◆ WORK TASK ◆
Using the legal text on wind farm authorization, respond to the following:
(a) Within what maximum period must the applicant's response to comments be transmitted to the relevant processing unit?
(b) How long, at most, does the developer have to submit the final documents required to continue the procedure?
(c) In which municipal district is the ‘A Raña III’ wind farm project situated?

#### SUPPLIED TEXT ####

11. During the aforementioned period, any persons, entities or bodies concerned may make as many comments as they deem appropriate or ask to examine the project file and technical documentation, or any such part thereof as may be agreed. Any comments shall be sent to the applicant for a response, which shall be transmitted to the relevant processing unit within a maximum period of 15 days.

12. At the same time as the public disclosure process, the unit responsible for processing [the application] shall hold hearings and consultations with the relevant public authorities and the stakeholders. At a minimum, it shall request the mandatory reports required for the environmental assessment and give the relevant municipalities an opportunity to be heard. …

15. The unit responsible for processing [the application] shall send the developer the reports and comments received for its consent and/or consideration in the drafting of the implementation plan and the environmental impact study, so that it may make the amendments and adjustments necessary to each of those documents. The developer shall have a maximum period of one month to submit the final documents required to continue the procedure …’

17 Article 34(1) of Law 8/2009 provides that ‘once the development consent procedure has been completed and the applicant has provided proof of access to the transmission or distribution grid, as appropriate, and proof of acquisition of a connection point to one of those grids, the directorate-general competent in matters of energy shall issue a decision on the grant of prior administrative authorisation for the wind farm and the issue of a permit for its construction within a maximum period of two months from the date on which the body responsible for adjudicating on the procedure receives all documentation’.

The dispute in the main proceedings and the questions referred for a preliminary ruling

18 On 22 December 2017, Eurus Desarrollos Renovables SLU applied, in its capacity as a developer, to the authorities of the Autonomous Community of Galicia for the grant of a prior administrative authorisation and the issue of a permit for the construction of the ‘A Raña III’ wind farm project, situated in the municipal district of Mazaricos (Spain). Accompanying the application were various documents, including an environmental impact assessment of the project in question, as required by Article 35 of Law 21/2013.

#### PROVIDED MATERIAL ####

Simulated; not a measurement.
{"formula": "Ti6PtZn5", "space_group": "Cmmm", "property": "magnetic ground state among collinear orders", "method": {"name": "r²SCAN", "program": "dft", "known_error": "On metals with no moment on V to Ni or in an f shell in our tests, it told rightly whether a magnet has a net moment or is an antiferromagnet in 4 of 7, gave moments to 7 of 18 that have no magnetic order, and made weak magnets' moments several times too large. Its competing phases and elements may have used any of our builds. Put on one zero, their energies agreed within 0.13 meV per atom in nine of ten, but about one magnetic run in fifty ended in another state."}, "notes": ["The moments are spins alone, and a site's is that within a sphere whose radius is about 0.4 of its atom's shortest bond.", "A label such as Ti1 counts that element's sites, in the structure's order.", "The values with spin–orbit coupling rest on a further run, with no atom moved and the spins started along c. All the others leave it out.", "r²SCAN can give a metal moments that are too large, or that the real one lacks, and can choose the wrong order."], "caution": "Some of these results are doubtful; see the notes after them.", "structure": {"cell": {"a": 3.963, "b": 12.016, "c": 7.753}, "sites": [["Ti", "4k", 0, 0, 0.2462], ["Ti", "8n", 0, 0.3331, 0.2498], ["Pt", "2b", 0.5, 0, 0], ["Zn", "2c", 0.5, 0, 0.5], ["Zn", "4i", 0, 0.1639, 0], ["Zn", "4j", 0, 0.1656, 0.5]], "relaxed_in": "r²SCAN", "starting_structure": "a calculated one from the Alexandria database"}, "values": {"magnetic_order": "antiferromagnetic", "kind_of_order_is_decided_in_this_method": true, "net_moment_μB_per_formula_unit": 0.0, "site_moments_μB": {"Ti1": [0.67, -0.67], "Ti2": [0.72, -0.72]}, "with_spin_orbit": {"sizes_of_spin_moments_μB": {"Ti": 0.71}}, "without_it_on_the_same_k_points": {"sizes_of_spin_moments_μB": {"Ti": 0.71}}, "list_of_orders": [{"order": "the ground state's order (spins opposed in none of the Ti2–Ti2 pairs at 2.81 Å, all of the Ti1–Ti1 pairs at 3.84 Å and all of the Ti2–Ti2 pairs at 3.88 Å)", "energy_meV_per_magnetic_atom": -8.0}, {"order": "spins opposed in none of the Ti2–Ti2 pairs at 2.81 Å, all of the Ti1–Ti1 pairs at 3.84 Å and half of the Ti2–Ti2 pairs at 3.88 Å", "energy_meV_per_magnetic_atom": -5.1}, {"order": "spins opposed in none of the Ti2–Ti2 pairs at 2.81 Å, none of the Ti1–Ti1 pairs at 3.84 Å and half of the Ti2–Ti2 pairs at 3.88 Å", "energy_meV_per_magnetic_atom": -4.0}, {"order": "parallel spins", "energy_meV_per_magnetic_atom": 0}, {"order": "spins opposed in all of the Ti2–Ti2 pairs at 2.81 Å, all of the Ti1–Ti1 pairs at 3.84 Å and all of the Ti2–Ti2 pairs at 3.88 Å", "energy_meV_per_magnetic_atom": 16.0}]}, "ground_state": {"method": "r²SCAN", "program": "dft", "energy_above_hull_meV_per_atom": 35}, "notes_on_the_results": {"notes": ["By their coarse meshes of k-points, the list's energies can be several meV off.", "Spins are parallel out to 2.82 Å, and opposed in all of the Ti1–Ti1 pairs at 3.82 Å and in all of the Ti2–Ti2 pairs at 3.88 Å. The spins form alternating (001) layers, 3.9 Å apart.", "This is the lowest state found from 33 collinear starts. The list's distances and energies, per Ti, are from rougher runs with fewer k-points, on the structure relaxed from parallel spins. With the two compared states relaxed and with the full k-points, this state lies 7.0 meV per Ti below parallel spins. The list leaves out further states, from +17.9 up."]}}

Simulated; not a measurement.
{"formula": "La2NiRh3Ge4", "space_group": "P-4m2", "property": "electric field gradients and quadrupole couplings", "method": {"name": "r²SCAN", "program": "our DFT code", "known_error": "In our tests on 74 crystals, none a known magnet or with a U, 83 quadrupole couplings lay typically 10% from the measured ones, but small ones can be far off, and in four salts with nearly degenerate d orbitals Fe's Mössbauer splittings were mostly 1.6 to 3 times too large."}, "notes": ["The gradients are for atoms at rest. Vzz is the tensor's principal value of largest size. A coupling is the size of eQVzz/h, for the isotope's tabulated quadrupole moment Q (Stone, IAEA, INDC(NDS)-0833, 2021). A site's number counts its element's sites in the structure's order.", "The gradient at Ni is less sure than the known error says. In our repeats of gradients over 0.3 × 10²¹ V/m² that passed our other checks, our DFT code's and VASP's sizes differed by over a quarter at 17 of 48 sites of Ni and 12 of 44 of Ir, against 4% of all others.", "The gradients are those of the magnetic state, whose order, uneven filling of the orbitals or slight distortion can give a site a gradient or an asymmetry that the structure's symmetry forbids. Where it makes a site's atoms differ, the largest is given. An NQR line leaves out the hyperfine field of that order, which would split it."], "caution": "Some of these results are doubtful; see the notes after them.", "structure": {"cell": {"a": 4.299, "c": 9.954}, "sites": [["La", "2g", 0, 0.5, 0.2516], ["Ni", "1a", 0, 0, 0], ["Rh", "1b", 0.5, 0.5, 0], ["Rh", "2g", 0, 0.5, 0.6269], ["Ge", "1c", 0.5, 0.5, 0.5], ["Ge", "1d", 0, 0, 0.5], ["Ge", "2g", 0, 0.5, 0.876]], "relaxed_in": "r²SCAN", "starting_structure": "a calculated one from the Alexandria database"}, "values": {"sites": {"La": {"Vzz_1e21_V_per_m2": 4.89, "asymmetry": 0.29, "Vzz_axis": "along c", "isotope": "139La", "quadrupole_coupling_size_MHz": 24.4, "highest_NQR_line_MHz": 5.18}, "Ni": {"Vzz_1e21_V_per_m2": -3.25, "asymmetry": 0.0, "isotope": "61Ni", "quadrupole_coupling_size_MHz": 12.7, "highest_NQR_line_MHz": 6.36}, "Rh1": {"Vzz_1e21_V_per_m2": 0.71, "asymmetry": 0.0}, "Rh2": {"Vzz_1e21_V_per_m2": -1.96, "asymmetry": 0.47}, "Ge1": {"Vzz_1e21_V_per_m2": -7.37, "asymmetry": 0.0, "isotope": "73Ge", "quadrupole_coupling_size_MHz": 34.9, "highest_NQR_line_MHz": 5.82}, "Ge2": {"Vzz_1e21_V_per_m2": -7.41, "asymmetry": 0.0, "isotope": "73Ge", "quadrupole_coupling_size_MHz": 35.1, "highest_NQR_line_MHz": 5.86}, "Ge3": {"Vzz_1e21_V_per_m2": 2.12, "asymmetry": 0.89, "isotope": "73Ge", "quadrupole_coupling_size_MHz": 10.1, "highest_NQR_line_MHz": 1.56}}}, "ground_state": {"method": "r²SCAN", "program": "our DFT code", "energy_above_hull_meV_per_atom": 71, "magnetic_order": "antiferromagnetic", "kind_of_order_is_decided_in_this_method": false}, "notes_on_the_results": {"notes": ["At Ni, Rh1, Rh2, Ge1, Ge2 and Ge3, a coarser mesh of k-points may change the gradient by up to a quarter, or by 0.04 × 10²¹ V/m² where it is small.", "Where the asymmetry is near 1, Vzz's sign and axis say little.", "The remaining notes are on the crystal's structure and ground state.", "The magnetic order is undecided, since the lowest states are too close to rank with confidence. DFT often gives a metal weak moments that the real one lacks, so this one's may not be real."]}, "run_times": {"this_property": ["Our DFT code, r²SCAN single point with electric field gradients, 2 runs (20 atoms, spin-polarised): 62 s (256 k-points) and 92 s (512 k-points) on 16 vCPUs (AMD EPYC)."]}}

####

◆ ANSWER SECTION ◆
(a) 15 days
(b) One month
(c) Mazaricos (Spain)